FAT BAR DEADLIFTS (FBDL) are gaining popularity with lifters searching for novel ways to train grip strength along with back strength. Any style deadlift may be utilized for the FBDL. This form of deadlifting places a lot of stress on the wrist flexors and should be used sparingly at first to prevent any overuse injuries in the forearms and elbows. Adapt over time.

FINGERTIP DEADLIFTS as well as RING DEADLIFTS require a great deal of finger and forearm flexor strength. The U.S.A. All-Round Weightlifting Association uses these two deadlift variations in competition. They both may be used with any style of deadlifting. These two styles are excellent finger and grip strengtheners. Grip on the bar may be either opposing or in the same direction. Caution must be taken when attempting these deadlift styles, and they are commonly associated with a high degree of delayed onset muscle soreness, as well as deep soreness along all of the joints in the fingers. These exercises should be utilized according to the lifter's rate of adaptation.

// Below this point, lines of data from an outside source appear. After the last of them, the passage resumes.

According to ML-r2SCAN+U, Ba₂InMoO₆ (space group P2₁/c, #14) has a conduction-band effective mass of 3.2 m₀.
According to ML-DD-RSH-CAM, a vacant Sb site (Va(Sb)) in ScSbS₃ (space group Pnma, #62) (remark: further charges may be stable) has a (0/-) CTL above the VBM of 0.55 eV.
At the ML-r2SCAN+rVV10 level, K₃ErCl₆ (space group P2₁/c, #14) shows an effective mass (holes) of 11.5 m₀.
At the ML-HSE06 level, NaBiTeS (space group P4/nmm) shows a predicted band gap of 1.27 eV.
According to ML-r2SCAN+rVV10 with HSE06 band edges, cubic RbF(100) on a rhombohedral ZnSnF₆(011̄2) substrate has a valence band offset ΔEv (positive if lower in ZnSnF₆) of 4.19 eV.
According to ML-HSE06, Rb3Cr2Cl7 (space group I4/mmm) has a predicted band gap of 0.00 eV.
According to ML-r2SCAN, ordered BeCd₀.₅Hg₀.₅S₂ (space group C2/m, #12) has a ΔEf of -0.78 eV per atom.
At the ML-r2SCAN level, LaVO₄ (space group I4₁/amd, #141) shows a static k value of 11.9.
At the ML-HSE06 level, non-crystalline Te₀.₄₁Ge₀.₂₇Se₀.₂₂Si₀.₁ (remark: a learned potential made the glass) shows a predicted Eg (without band tails) of 1.57 eV.
At the ML-r2SCAN level, Dy2O2S (space group P3m1) (temperature: 300) shows a direction-averaged phonon thermal conductivity of the isotopically pure crystal at 300 K from the Boltzmann transport equation with r2SCAN of 15.3 W/(m·K).
According to ML-r2SCAN, amorphous Te5S95 (remark: a learned potential made the glass) has a static dielectric constant of 5.38.
At the ML-r2SCAN with HSE06 band edges level, the Pd₂B/H-terminated diamond(111) contact (remark: this method failed a lab check) shows an n-type Schottky barrier height of 4.66 eV.
According to ML-r2SCAN, Ti₂Pd₃Au₂ (space group C2/m, #12) has a ΔEf of -0.54 eV per atom.
At the ML-r2SCAN+rVV10 level, a (100) slab of RbBiSiS₄ (space group P2₁/c, #14) (from the bulk band edges) shows a valence band maximum below the vacuum level of 5.47 eV.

All sane variations of the deadlift are beneficial exercises, but the application of each should be based upon the goals, needs, and abilities of the individual lifter. The deadlift must be treated with respect. All its forms have the potential to be overall strength developers, or a source of risk to the lifter. Individual limitations of the lifter, technique, load, volume, order, and recovery are some of the factors that must be considered when determining the ratio of benefit to risk. Maximal loads need not be used at all times to obtain a training response. Deciding to do a given number of sets and reps with a suggested percent of max over a given number of lifting sessions simply because you saw it written somewhere is a bit of a daft idea, eh. Design training programs with your own individual needs and abilities in mind, and remember, the human body has been known to rebel against overly ambitious directives of the mind.